Modify the opacity of marks by moving the slider.

Adjusting opacity is especially useful in dense scatter plots or when you are looking at data overlaying a map or background image. As you slide the slider toward the left, marks become more transparent.

Mark borders

By default, Tableau displays all marks without a border. You can turn on mark borders for all mark types except text, line, and shape. On the Color drop-down control, select a mark border color.

Borders can be useful for visually separating closely spaced marks. For example, the views below show a scatterplot with mark borders turned on (left) and turned off (right). When borders are turned on, marks are easier to distinguish in areas where they are tightly clustered.

Note: You can also use the opacity setting to show the density of marks.

When you are viewing a large number of color-encoded small marks, it is usually better to leave mark borders off. Otherwise borders can dominate the view, making it difficult to see the color encoding.

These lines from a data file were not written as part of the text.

Al 7.831 9.412 29.083
Au 2.988 2.068 29.306
Au 4.203 5.281 29.306
Au 5.417 8.493 29.306
Au 7.853 2.044 29.383
Au 9.068 5.257 29.383
Au 10.282 8.47 29.383

The stack (Al36Au36Mo65), relaxed in r2SCAN under constraints:
137
Lattice="9.6026 0 0 3.6434 9.6389 0 0 0 36" pbc="T T F"
Mo 4.801 0 6.5
Mo 2.127 0.741 6.5
Mo 9.055 1.483 6.5
Mo 6.381 2.224 6.5
Mo 3.706 2.966 6.5
Mo 10.635 3.707 6.5
Mo 7.96 4.449 6.5
Mo 5.286 5.19 6.5
Mo 2.611 5.932 6.5
Mo 9.54 6.673 6.5
Mo 6.865 7.415 6.5
Mo 4.191 8.156 6.5
Mo 11.119 8.897 6.5
Mo 0 0 8.713
Mo 6.928 0.741 8.713
Mo 4.254 1.483 8.713
Mo 1.579 2.224 8.713
Mo 8.508 2.966 8.713
Mo 5.833 3.707 8.713
Mo 3.159 4.449 8.713
Mo 10.087 5.19 8.713
Mo 7.413 5.932 8.713
Mo 4.738 6.673 8.713
Mo 11.667 7.415 8.713
Mo 8.992 8.156 8.713
Mo 6.318 8.897 8.713
Mo 4.809 0.004 10.929
Mo 2.131 0.746 10.931
Mo 9.057 1.487 10.934
Mo 6.382 2.229 10.925
Mo 3.702 2.96 10.938
Mo 10.636 3.709 10.932
Mo 7.97 4.453 10.932
Mo 5.294 5.186 10.932
Mo 2.616 5.93 10.927
Mo 9.54 6.67 10.93
Mo 6.871 7.419 10.93
Mo 4.191 8.16 10.918
Mo 11.115 8.893 10.922
Mo 6.927 0.737 13.129
Mo 8.525 2.963 13.138
Mo 5.842 3.712 13.142
Mo 3.15 4.443 13.146
Mo 4.763 6.664 13.107
Mo 11.649 7.414 13.128
Mo 6.339 8.895 13.128
Mo 13.244 9.638 13.123
Mo 4.242 1.5 13.154
Mo 1.561 2.217 13.179
Mo 10.102 5.2 13.163
Mo 7.442 5.941 13.157
Mo 8.975 8.163 13.153
Mo 4.233 8.14 15.212
Mo 4.81 0.052 15.316
Mo 2.091 0.74 15.333
Mo 6.449 2.2 15.284
Mo 10.62 3.736 15.331
Mo 7.984 4.504 15.305
Mo 5.261 5.184 15.298
Mo 2.679 5.938 15.296
Mo 6.876 7.39 15.346
Mo 11.103 8.87 15.253
Mo 9.007 1.465 15.362
Mo 3.691 2.941 15.351
Mo 9.539 6.681 15.44
Al 6.597 0.381 17.619
Al 7.963 3.009 17.609
Al 3.842 4.758 17.631
Au 11.038 5.536 17.646
Al 5.354 7.669 17.649
Au 12.575 8.811 17.598
Al 3.231 1.262 17.732
Au 0.805 2.066 17.655
Au 6.553 5.322 17.714
Au 7.95 8.547 17.728
Au 5.282 2.652 17.752
Al 8.8 6.28 18.367
Al 11.4 7.413 19.304
Al 10.225 3.911 19.424
Al 9.01 0.875 19.453
Al 5.481 5.807 20
Al 6.773 8.996 19.967
Au 6.738 1.797 20.131
Al 4.244 2.831 20.062
Au 1.965 1.656 20.245
Au 2.988 5.092 20.168
Au 4.343 8.142 20.152
Au 7.91 4.753 20.268
Au 9.193 8.152 20.339
Au 4.434 0.786 21.874
Au 6.873 7.146 21.922
Au 11.688 7.24 21.935
Au 9.366 0.67 22.014
Au 10.538 3.926 21.994
Au 5.684 3.952 21.957
Al 10.518 9.567 22.149
Al 8.117 2.945 22.189
Al 9.298 6.205 22.16
Al 2.145 1.636 22.828
Al 3.328 4.884 22.763
Al 4.546 8.025 22.787
Al 4.761 2.464 23.829
Al 5.975 5.677 23.829
Al 7.19 8.89 23.829
Al 8.394 1.076 24.426
Al 9.608 4.289 24.426
Al 10.822 7.502 24.426
Au 5.98 0.157 24.649
Au 7.194 3.37 24.649
Au 8.409 6.583 24.649
Au 1.242 0.134 24.725
Au 2.457 3.347 24.725
Au 3.671 6.56 24.725
Au 5.093 2.335 26.436
Au 9.831 2.358 26.36
Au 6.308 5.548 26.436
Au 11.045 5.571 26.36
Au 7.522 8.761 26.436
Au 12.26 8.784 26.36
Al 2.68 1.417 26.66
Al 3.894 4.63 26.66
Al 5.109 7.842 26.66
Al 6.313 0.028 27.256
Al 7.527 3.241 27.256
Al 8.741 6.454 27.256
Al 8.931 0.862 28.276
Al 10.146 4.075 28.276
Al 11.36 7.288 28.276
Al 4.176 2.686 28.872
Al 5.39 5.899 28.872
Al 6.605 9.112 28.872
Au 1.762 1.768 29.096
Au 2.977 4.981 29.096
Au 4.191 8.194 29.096
Au 6.627 1.745 29.172
Au 7.842 4.957 29.172
Au 9.056 8.17 29.172

The stack (Al35Au35Mo65), relaxed in r2SCAN under constraints:
135
Lattice="9.6026 0 0 3.6434 9.6389 0 0 0 36" pbc="T T F"
Mo 4.801 0 6.5
Mo 2.127 0.741 6.5
Mo 9.055 1.483 6.5
Mo 6.381 2.224 6.5
Mo 3.706 2.966 6.5
Mo 10.635 3.707 6.5
Mo 7.96 4.449 6.5
Mo 5.286 5.19 6.5
Mo 2.611 5.932 6.5
Mo 9.54 6.673 6.5
Mo 6.865 7.415 6.5
Mo 4.191 8.156 6.5
Mo 11.119 8.897 6.5
Mo 0 0 8.713
Mo 6.928 0.741 8.713
Mo 4.254 1.483 8.713
Mo 1.579 2.224 8.713
Mo 8.508 2.966 8.713
Mo 5.833 3.707 8.713
Mo 3.159 4.449 8.713
Mo 10.087 5.19 8.713
Mo 7.413 5.932 8.713
Mo 4.738 6.673 8.713
Mo 11.667 7.415 8.713
Mo 8.992 8.156 8.713
Mo 6.318 8.897 8.713
Mo 4.802 0.001 10.923
Mo 2.136 0.748 10.926
Mo 9.057 1.487 10.924
Mo 6.375 2.222 10.933
Mo 3.706 2.973 10.932
Mo 10.63 3.713 10.933
Mo 7.96 4.447 10.932
Mo 5.293 5.187 10.938
Mo 2.611 5.922 10.932
Mo 9.543 6.672 10.937
Mo 6.866 7.412 10.926
Mo 4.181 8.147 10.922
Mo 11.119 8.897 10.923
Mo 6.939 0.743 13.137
Mo 1.585 2.221 13.136
Mo 8.492 2.964 13.13
Mo 4.736 6.657 13.123
Mo 9.001 8.153 13.135
Mo 6.297 8.889 13.111
Mo 3.657 9.637 13.099
Mo 4.251 1.5 13.159
Mo 5.839 3.686 13.155
Mo 3.153 4.45 13.168
Mo 10.085 5.207 13.163
Mo 7.418 5.951 13.164
Mo 11.669 7.402 13.167
Mo 9.081 1.48 15.236
Mo 8.383 9.617 15.183
Mo 2.132 0.735 15.339
Mo 10.605 3.742 15.303
Mo 7.946 4.412 15.285
Mo 5.294 5.214 15.277
Mo 6.837 7.473 15.28
Mo 4.169 8.14 15.26
Mo 11.188 8.901 15.276
Mo 6.388 2.167 15.449
Mo 3.724 2.971 15.386
Mo 2.612 5.89 15.414
Mo 9.562 6.737 15.418
Au 0.226 0.007 17.528
Al 4.05 1.242 17.472
Al 1.542 2.346 17.479
Al 5.555 3.837 17.505
Au 7.598 5.98 17.498
Au 9.687 9.204 17.547
Au 8.477 2.821 17.571
Al 10.221 5.098 17.618
Au 4.754 6.691 17.581
Al 11.791 7.535 17.625
Al 6.826 1.46 18.978
Al 8.979 7.368 19.088
Al 7.743 4.36 19.46
Al 5.286 9.007 19.521
Al 4.071 5.626 19.74
Al 2.948 2.293 19.827
Au 4.184 0.037 19.852
Au 10.206 3.409 19.853
Au 11.199 6.345 19.892
Au 5.284 3.352 20.02
Au 6.438 6.755 20.057
Au 8.766 0.219 20.177
Au 3.926 7.54 21.627
Au 1.496 1.126 21.711
Au 6.321 1.122 21.665
Au 2.755 4.311 21.672
Au 8.737 7.558 21.724
Al 8.697 2.178 21.932
Au 7.333 4.44 21.913
Al 9.849 5.199 21.935
Al 11.117 8.422 21.934
Al 3.876 0.235 22.495
Al 5.003 3.382 22.612
Al 6.217 6.731 22.608
Al 2.386 2.62 23.606
Al 3.6 5.833 23.606
Al 4.815 9.046 23.606
Al 7.141 0.796 24.202
Al 8.356 4.009 24.202
Al 9.57 7.222 24.202
Au 9.555 1.715 24.426
Au 10.769 4.928 24.426
Au 11.984 8.141 24.426
Au 4.69 1.738 24.502
Au 5.904 4.951 24.502
Au 7.118 8.164 24.502
Au 6.918 2.726 26.136
Au 8.133 5.939 26.136
Au 9.347 9.152 26.136
Au 2.053 2.749 26.212
Au 3.268 5.962 26.212
Au 4.482 9.175 26.212
Al 3.252 0.455 26.436
Al 4.467 3.668 26.436
Al 5.681 6.881 26.436
Al 9.222 1.844 27.032
Al 10.437 5.057 27.032
Al 11.651 8.27 27.032
Al 6.603 1.009 28.052
Al 7.818 4.222 28.052
Al 9.032 7.435 28.052
Al 2.971 2.398 28.649
Al 4.185 5.611 28.649
Al 5.4 8.824 28.649
Au 4.17 0.104 28.872
Au 8.907 0.127 28.948
Au 5.384 3.317 28.872
Au 10.122 3.34 28.948
Au 6.599 6.53 28.872
Au 11.336 6.553 28.948

One of the parted halves (Mo65), relaxed in r2SCAN with the first 26 atoms held:
65
Lattice="9.6026 0 0 3.6434 9.6389 0 0 0 36" pbc="T T F"
Mo 4.801 0 6.5
Mo 2.127 0.741 6.5
Mo 9.055 1.483 6.5
Mo 6.381 2.224 6.5
Mo 3.706 2.966 6.5
Mo 10.635 3.707 6.5
Mo 7.96 4.449 6.5
Mo 5.286 5.19 6.5
Mo 2.611 5.932 6.5
Mo 9.54 6.673 6.5
Mo 6.865 7.415 6.5
Mo 4.191 8.156 6.5
Mo 11.119 8.897 6.5
Mo 0 0 8.713
Mo 6.928 0.741 8.713
Mo 4.254 1.483 8.713
Mo 1.579 2.224 8.713
Mo 8.508 2.966 8.713
Mo 5.833 3.707 8.713
Mo 3.159 4.449 8.713
Mo 10.087 5.19 8.713
Mo 7.413 5.932 8.713
Mo 4.738 6.673 8.713
Mo 11.667 7.415 8.713
Mo 8.992 8.156 8.713
Mo 6.318 8.897 8.713
Mo 4.801 0 10.929
Mo 2.127 0.742 10.929
Mo 9.055 1.483 10.929
Mo 6.381 2.224 10.929
Mo 3.706 2.966 10.929
Mo 10.634 3.707 10.929
Mo 7.96 4.449 10.929
Mo 5.286 5.19 10.929
Mo 2.612 5.932 10.929
Mo 9.54 6.673 10.929
Mo 6.865 7.415 10.929
Mo 4.191 8.156 10.929
Mo 11.119 8.898 10.929
Mo 0 0 13.157
Mo 6.928 0.742 13.157
Mo 4.254 1.483 13.158
Mo 1.579 2.224 13.158
Mo 8.508 2.966 13.158
Mo 5.833 3.707 13.158
Mo 3.159 4.449 13.158
Mo 10.087 5.19 13.158
Mo 7.413 5.932 13.158
Mo 4.738 6.673 13.158
Mo 11.667 7.415 13.158
Mo 8.992 8.156 13.158
Mo 6.318 8.897 13.158
Mo 4.801 0 15.257
Mo 2.126 0.742 15.257
Mo 9.055 1.483 15.257
Mo 6.381 2.224 15.257

Relaxed structures from a DFT study of these cases:
- an O vacancy with added 2 H near the interface of amorphous Al2O3 on amorphous In3GaZn2O8
- an O vacancy near the interface of amorphous Al2O3 on amorphous In3GaZn2O8

They can include metastable forms and reference structures, such as a clean host or a free molecule. Learned potentials proposed many of the starting structures, and made any amorphous part.

A periodic cell (Al52Ga10H2In30O157Zn20), relaxed in r2SCAN:
271
Lattice="11 0 0 0 11 0 0 0 26.1985" pbc="T T T"
O 0.37 10.115 0.203
O 7.535 9.435 0.254
In 8.235 3.522 0.374
In 2.522 3.753 0.605
O 5.539 7.114 0.556
Zn 6.916 0.199 0.825
Zn 3.574 0.37 0.79
Ga 5.718 5.245 1.026
O 9.245 5.19 0.955
O 5.975 3.199 1.145
In 3.483 7.458 1.1
In 9.398 9.136 1.111
O 1.343 7.764 1.17
O 3.842 5.211 1.406
In 0.104 6.059 1.428
Zn 0.025 2.477 1.599
O 9.161 2.268 1.716
O 3.281 9.691 1.732
O 3.292 2.067 1.915
Zn 1.344 9.744 1.962
O 1.031 4.011 2.265
O 5.843 0.117 2.449
O 9.444 7.493 2.418
O 0.853 0.834 2.547
O 8.845 10.551 2.569
O 6.533 5.64 2.725
Zn 8.462 5.727 2.675
In 5.332 2.133 2.798
O 3.953 7.27 3.158
Zn 4.109 5.186 3.404
Ga 10.328 0.131 3.495
Ga 2.331 1.571 3.466
Zn 8.856 2.755 3.541
O 0.577 6.537 3.619
O 0.235 9.471 3.625
In 4.29 9.478 3.567
O 7.156 1.98 3.946
O 9.437 4.534 4.001
Ga 10.188 7.745 4.131
O 4.711 3.538 4.204
O 6.16 8.927 4.195
In 7.262 10.712 4.164
O 3.531 0.389 4.27
In 0.646 4.454 4.314
Zn 2.326 7.139 4.289
O 10.037 1.528 4.605
In 6.414 6.889 4.56
O 2.658 5.304 4.821
O 1.766 2.6 4.885
O 8.536 7.149 5.024
O 2.954 8.735 5.215
Zn 1.183 9.507 5.366
In 6.309 2.887 5.637
O 8.838 10.178 5.579
O 6.846 5.006 5.676
O 10.848 8.12 5.901
Zn 4.288 0.515 6.047
O 6.322 0.497 5.98
In 8.954 5.017 6.056
In 3.146 3.913 6.197
O 0.104 4.861 6.302
O 5.157 6.946 6.268
In 9.167 1.059 6.474
Zn 1.185 1.602 6.518
O 4.506 2.388 6.614
O 8.137 2.966 6.743
In 8.874 8.427 6.856
O 1.206 10.668 6.857
Zn 0.388 6.585 7.067
In 3.889 8.273 7.128
Zn 5.865 5.498 7.319
O 10.628 1.968 7.533
O 4.285 10.317 7.614
O 2.12 2.861 7.729
O 9.367 6.445 7.656
O 1.79 7.771 7.869
O 7.159 8.749 7.998
In 6.42 10.769 7.997
O 4.176 4.732 8.078
Ga 0.942 9.485 8.213
O 8.352 0.556 8.37
In 3.988 2.559 8.706
In 7.782 2.781 8.848
O 10.183 9.174 8.79
O 5.944 1.725 8.902
O 6.838 4.83 8.908
In 0.387 3.036 9.098
O 4.361 8.052 9.249
Zn 8.645 5.61 9.253
O 9.452 3.861 9.692
Zn 2.299 7.503 9.815
O 1.806 9.668 9.845
In 6.566 8.187 9.935
In 3.941 10.126 9.879
O 3.24 1.096 10.009
In 9.281 0.073 10.149
In 4.842 5.198 10.057
O 6.064 10.233 10.191
Ga 10.177 8.063 10.341
O 10.842 1.371 10.398
O 1.85 3.745 10.385
O 8.519 7.219 10.402
O 0.547 6.91 10.618
Zn 1.477 0.445 10.677
O 4.638 3.246 10.723
Zn 5.964 1.616 10.909
O 7.961 1.665 10.857
O 3.217 6.304 11.061
O 6.031 6.499 11.147
O 9.888 9.533 11.514
Ga 3.001 2.744 11.567
In 9.259 2.934 11.83
In 1.441 5.307 11.848
O 3.731 9.537 12.012
Zn 7.903 6.381 12.126
O 2.09 1.294 12.332
In 4.495 7.479 12.293
O 10.868 3.983 12.419
O 7.977 4.522 12.558
O 5.316 1.228 12.677
O 6.256 8.572 12.658
Zn 5.528 10.346 12.799
O 2.89 4.066 12.86
O 9.998 1.384 13.302
Ga 9.934 8.984 13.296
O 8.72 7.584 13.462
Ga 0.819 1.434 13.612
In 2.457 9.464 13.651
O 0.622 8.375 13.752
O 0.907 5.656 14.023
O 3.42 7.537 14.009
Al 10.945 4.218 14.146
Ga 5.873 2.098 14.172
O 5.688 3.941 14.152
Al 7.542 4.237 14.249
Zn 3.85 4.503 14.364
O 7.681 2.432 14.48
In 7.143 8.469 14.567
O 1.301 10.943 14.583
O 6.367 10.421 14.664
O 0.882 2.866 14.763
O 9.415 9.92 14.834
O 9.417 4.504 14.981
Al 0.733 7.076 14.961
In 9.107 1.071 15.206
O 7.287 5.759 15.302
O 3.054 9.388 15.727
O 5.205 1.565 15.875
O 4.049 5.778 15.899
O 10.186 7.224 15.878
Al 3.632 7.636 15.858
Al 8.961 5.92 15.977
O 5.626 7.676 15.958
O 1.916 6.889 16.226
Al 6.116 0.069 16.255
O 3.004 3.519 16.276
Al 9.761 8.94 16.311
Al 1.801 10.52 16.275
Al 5.788 5.843 16.359
Al 1.181 2.656 16.518
O 8.071 8.483 16.635
O 10.306 2.083 16.728
Al 2.384 5.191 16.694
O 7.778 0.436 16.803
O 2 1.143 16.896
Al 4.535 2.862 16.933
O 5.771 4.154 17.047
O 0.277 9.697 16.963
O 0.678 4.328 17.078
O 5.469 9.866 17.378
Al 9.609 3.508 17.505
O 8.796 5.098 17.537
Al 6.516 8.311 17.467
O 3.861 7.764 17.865
O 7.918 2.873 18.045
O 6.613 6.389 18.036
O 2.579 10.263 18.227
Al 7.065 4.442 18.277
Al 7.861 1.181 18.401
O 4.217 2.017 18.445
Al 4.08 9.417 18.359
O 2.575 5.309 18.453
Al 2.546 1.134 18.71
Al 0.836 9.613 18.699
O 1.426 2.561 18.841
Al 1.117 4.372 19.036
Al 2.744 6.961 18.964
O 6.431 0.56 19.225
O 10.201 3.486 19.227
O 1.357 8.003 19.215
O 6.844 8.636 19.215
O 10.152 9.077 19.318
O 9.313 0.865 19.379
O 0.059 5.767 19.448
H 5.766 4.423 19.482
O 0.761 0.193 19.595
Al 10.882 1.836 19.558
Al 7.219 6.981 19.695
H 7.856 4.615 19.876
Al 10.679 7.442 19.934
Al 5.048 1.527 19.99
Al 9.503 5.049 19.969
O 8.905 6.782 20.03
O 4.52 9.335 20.148
Al 6.351 10.008 20.334
Al 9.468 10.35 20.298
O 3.34 0.859 20.404
O 3.494 6.746 20.552
O 1.801 4.322 20.89
O 6.042 6.399 20.882
O 5.917 2.738 21.049
O 7.956 10.223 21.109
Al 5.902 4.581 21.225
O 0.402 1.905 21.305
Al 4.851 7.737 21.327
O 5.508 0.303 21.437
Al 0.921 0.194 21.491
Al 3.763 10.44 21.516
Al 2.902 5.498 21.629
O 2.035 9.825 21.57
O 9.78 4.682 21.699
O 0.117 7.416 21.657
O 10.385 10.404 21.782
O 6.191 8.76 21.965
Al 1.361 3.099 22.085
O 4.294 4.538 22.184
Al 6.459 1.585 22.345
Al 1.673 8.17 22.414
O 8.146 2.157 22.649
Al 0.124 5.757 22.582
O 3.624 8.319 22.567
O 7.101 4.761 22.737
Al 7.551 9.555 22.693
Al 8.674 3.902 22.84
O 1.907 6.337 22.802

For example, the views below show bars that are segmented by a large number of color-encoded dimension members. With mark borders turned on (right), some of the narrower marks are difficult to identify by color. With borders turned off (left), the marks are easy to distinguish.

Mark halos

To make marks more visible against a background image or map, surround each mark with a solid contrasting color called a halo. Mark halos are available when you have a background image or a background map. On the Color drop-down control, select a mark halo color.

Markers

When you are using the Line mark type, you can add a marker effect to show or hide points along the line. You can show selected points, all points, or no points. On the Color drop-down control, select a marker in the Effects section.